Young Pi, the nickname for Piscine (French for swimming pool), leaves nothing to chance. Having an open heart and a keen desire to know God, he has accepted and diligently practices Christianity, Islam, and Hinduism. During the major section of the book, which tells the story of his nine months at sea in a lifeboat in the company of a tiger, Pi credits his triple faith for his survival.

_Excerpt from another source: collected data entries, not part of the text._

compound; space group; system; theory; remark; result
ScAl7N8; Cm; Mo on Al's site, an ordered alloy, on the 2a site with 4 N neighbours at a mean 1.91 Å; r²SCAN; -; "distance from the Mo atom to its nearest neighbour, N (charge 0) 2.05 Å; displacement of the Mo atom from the lattice site (charge 0) 0.28 Å; distance from the Mo atom to its nearest neighbour, N (charge -1) 2.13 Å; displacement of the Mo atom from the lattice site (charge -1) 0.23 Å; distance from the Mo atom to its nearest neighbour, N (charge -2) 2.08 Å; displacement of the Mo atom from the lattice site (charge -2) 0.32 Å"
the gas-phase dissociation ReO2Cl3 → ReOCl3 + O; -; -; r2SCAN-D4//ωB97X-D3(BJ); not checked against measurements; bond dissociation energy at 0 K 4.93 eV
initially clean, siloxane-terminated α-quartz SiO₂(0001) surface after adsorption of 2.8 HF molecules per nm²; -; 1.44 nm² surface cell; r2SCAN+rVV10; "a rebuilt layer, which a real surface needn't reach; from a provisional projection"; "mean ICOHP of the intact back bonds to Si before the modification (surface O bonded to 1 H of the added atoms) -8.95 eV; mean ICOHP of the intact back bonds to Si after the modification (surface O bonded to 1 H of the added atoms) -9.50 eV"
amorphous InGaZnO4 of low density (5.53 g/cm³); -; "O atom (bonded to 1 In, 2 Ga and 1 Zn; 3.83 Å from the defect) at interstitial H (charge +1; as a hydroxyl; nearest metals In at 2.6 Å, In at 2.6 Å, Zn at 2.8 Å, Ga at 3.0 Å and Ga at 3.0 Å)"; r²SCAN; "not checked against measurements; a learned potential made the glass; without the cell's charged background, about 0.2 eV higher per unit of positive charge; with the core hole its sign may differ"; "initial-state O 1s binding-energy shift (relative to its element's mean in the defect-free film) 0.40 eV; initial-state O 1s binding-energy shift (relative to the same atom without the defect) 0.06 eV"
hydroxylated MgO(111), with 13.1 bridging OH per nm²; -; "reaction O-Mg(C5H5)* + H2O → O-Mg(OH)* + CpH (co-reactant's ligand exchange; following O-H* + MgCp2 → O-Mg(C5H5)* + CpH; the grafted Mg is bonded to one O and two OH of the surface), 0.91 nm² cell"; r2SCAN+rVV10; -; length of the new Mg-O bond in the product 1.84 Å
the aqueous cleavage of the Si-Si bond of Si(OH)F2-SiH3 (a cluster model of silicon) by F⁻; -; 3 further explicit waters, etchant at 1 mol/L, associative path; ωB97M-V/C-PCM//B3LYP-D4; this method missed its lab check; "Gibbs energy of the reactant complex relative to the separated reactants (25 °C) 10.1 kJ/mol; Gibbs energy of the first intermediate relative to the separated reactants (adduct, 25 °C) -14.1 kJ/mol; Gibbs energy of the second transition state relative to the separated reactants (Si-Si breaks, 25 °C) 52.4 kJ/mol; Gibbs energy of the second intermediate relative to the separated reactants (with the bond broken and a new group on the center, 25 °C) 35.5 kJ/mol; Gibbs energy of the third transition state relative to the separated reactants (2 H transfers, 25 °C) 35.8 kJ/mol; Gibbs energy of the product complex relative to the separated reactants (25 °C) -128.8 kJ/mol"
reaction of HCl with Si(NH₂)₄ in water to give NH₃ and SiCl(NH₂)₃; -; undissociated solutes at 1 mol L⁻¹ in pure water, no explicit solvent molecules; LC-ωPBE-D3(BJ)/SMD//B3LYP-D4; checked against only a few measurements; Gibbs energy of reaction at 25 °C -56.0 kJ/mol
glassy HfO₂; -; one He atom, in one cell's bottleneck window, ringed by 4 hafnium and 4 oxygen atoms, centered 1.2 Å from the nearest atom of the unperturbed matrix, closest approach 2.06 Å between helium and hafnium; r2SCAN on r2SCAN+rVV10 geometries; "not checked against measurements; a learned potential made the glass; bonds of the glass change"; "barrier to permeation (highest point of the easiest path through the glass, relative to the free gas) 2.01 eV; barrier to diffusion (highest point of the easiest path through the glass, relative to the lowest site) 1.76 eV"
Al(CH3CH(CH2)CH3)(Me-amd) adsorbed on Al/Ni-terminated NiAl(110); -; Me-amd: N,N'-dimethylacetamidinate; RPBE//rev-vdW-DF2; the same calculation in rev-vdW-DF2 missed its lab check; formation energy (against Al(s), CH4(g), NH3(g) and H2(g)) 7.23 eV
Al vacancy at the C15-Al₂La(100) surface with La termination; -; unreconstructed, termination with the lowest surface energy; RPBE; "not checked against measurements; its lowest form is La vacancy plus La on Al's site; uses lower magnetic states in which it wasn't relaxed; this ideal face wouldn't be stable in equilibrium"; effective formation energy (against the bulk, stoichiometric crystal at 300 °C) 0.17 eV
formation of RuH(SiH₃)(CO)₃ from Ru(CO)₃ and SiH₄ by gas-phase oxidative addition; -; -; PW6B95-D3(BJ)//ωB97X-D3(BJ); the same calculation in ωB97M-V missed its lab check on transition metals' reaction enthalpies; reaction enthalpy at 298 K -152.3 kJ/mol
interstitial H at the coincidence interface of C54 TiSi2(001) with Si-terminated 3C-SiC(111); -; one solute atom in 0.59 nm², cells matched 3:7 at the surfaces, in-plane twist 10.7°, SiC strains 1.6% and 1%, abc setting ordered shortest to longest; r²SCAN; "this method missed its lab check; an idealized interface, with no sites tried inside the SiC; includes a transfer of charge that parted faces wouldn't have"; "Rice-Wang change in the work of separation per solute atom (negative if embrittling) (solute on the SiC fracture surface) -1.78 eV; change in the work of separation per area (solute on the SiC fracture surface) -0.48 J/m²"
an isolated pair of neutral Mo and Bi atoms; -; lowest electronic state found, the interaction energy over the bare nuclei's repulsion; scalar-relativistic r2SCAN; not checked against measurements; "screening function (0.4 Å apart) 0.0632; screening function (0.45 Å apart) 0.0497; screening function (0.5 Å apart) 0.0397; screening function (0.6 Å apart) 0.0265; screening function (0.7 Å apart) 0.0181; screening function (0.8 Å apart) 0.0123"
CH₂CHCHCH₂ adlayer on the Rh(211) surface; -; surface cell area 1.07 nm²; optB88-vdW//rev-vdW-DF2; "at best metastable in rev-vdW-DF2; a forced packing, past saturation"; mean adsorption energy per adsorbate (negative if bound) (4.7 per nm²) -1.35 eV
tetragonal PtTl₂; I4/mcm; r²SCAN geometry; r2SCAN with spin–orbit coupling + Boltzmann transport with a constant relaxation time; "the same calculation in r2SCAN missed its lab check on Hall coefficients for a constant mean free path; a component's sign depends on the scattering that is assumed"; "ordinary weak-field Hall coefficient at 295 K (negative if electron-like) (field along a) 2.92 ×10⁻¹⁰ m³/C; ordinary weak-field Hall coefficient at 295 K (negative if electron-like) (field along c) -1.31 ×10⁻¹⁰ m³/C; ordinary weak-field Hall coefficient at 295 K (negative if electron-like) (averaged over directions) 1.51 ×10⁻¹⁰ m³/C"
amorphous indium gallium zinc oxide with an atomic ratio of In:Ga:Zn = 2:1:2; -; "O atom (neighbours Zn at 1.92 Å (which has 4 O), Zn at 1.94 Å (4 O), In at 2.01 Å (4 O); 3.12 Å from the defect) at an O vacancy (charge +2; the missing O was bonded to 3 In; nearest metals In at 2.5 Å, In at 2.5 Å, In at 2.5 Å, In at 3.3 Å and Zn at 3.4 Å)"; r2SCAN with a full core hole; "such values missed their lab check; a learned potential made the glass; includes a lasting rearrangement of the glass"; "shift of the onset of the O K-edge absorption (relative to the same atom without the defect) -1.22 eV; shift of the centroid of the O K-edge absorption (relative to the same atom without the defect) -0.03 eV"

The core idea of the story is ambiguity, even irrationality. But "irrational" has two meanings. As a schoolboy, Piscine Molitor Patel, tired of hearing his name mispronounced as "pissing", begins a new school year by insisting that he is to be called Pi, writing on the blackboard of every classroom, "Pi ≈ 3.14". Pi (shown in formulas as π) is the most irrational of the so-called irrational numbers; they are those quantities that cannot be expressed as a ratio of integers. In fact, π is the leading member of a special class of irrational numbers called "transcendental numbers", because they are not the result of any simple operations but themselves form the basis for operations: they are sources, not productions. They transcend algebra.

The first number proven to be irrational is the square root of 2, shown as √2. It is the first member of the other class of irrational numbers, the algebraic numbers. Algebraic and Transcendental: these are the two kinds of irrational numbers. And the other meaning of "irrational"? A sort of synonym, even an evil twin, of "illogical".

The transcendental numbers intrigue me. Though few are known, they seem to outnumber all other kinds of numbers. And so I recall Isaiah 45:15, "You are a God who has been hiding Himself." As metaphors, they are even more fascinating, because "transcendental" is a kind of good-angel twin of "divine". If in reading Life of Pi we believe his story throughout (at least, prior to the second half of Chapter 99), he becomes a kind of god to us. Or, at least, an avatar leading us to God. Mr. Pi Patel becomes transcendental. If, instead, we believe the second half of that chapter, seemingly fabricated on the spot to satisfy overly-rational shipping-disaster investigators, we fall from heaven to earth.

Perhaps this story cannot make absolutely everyone believe in God. But it makes a reader clear that the choice of heaven or hell is ours to make, and we will surely attain our choice.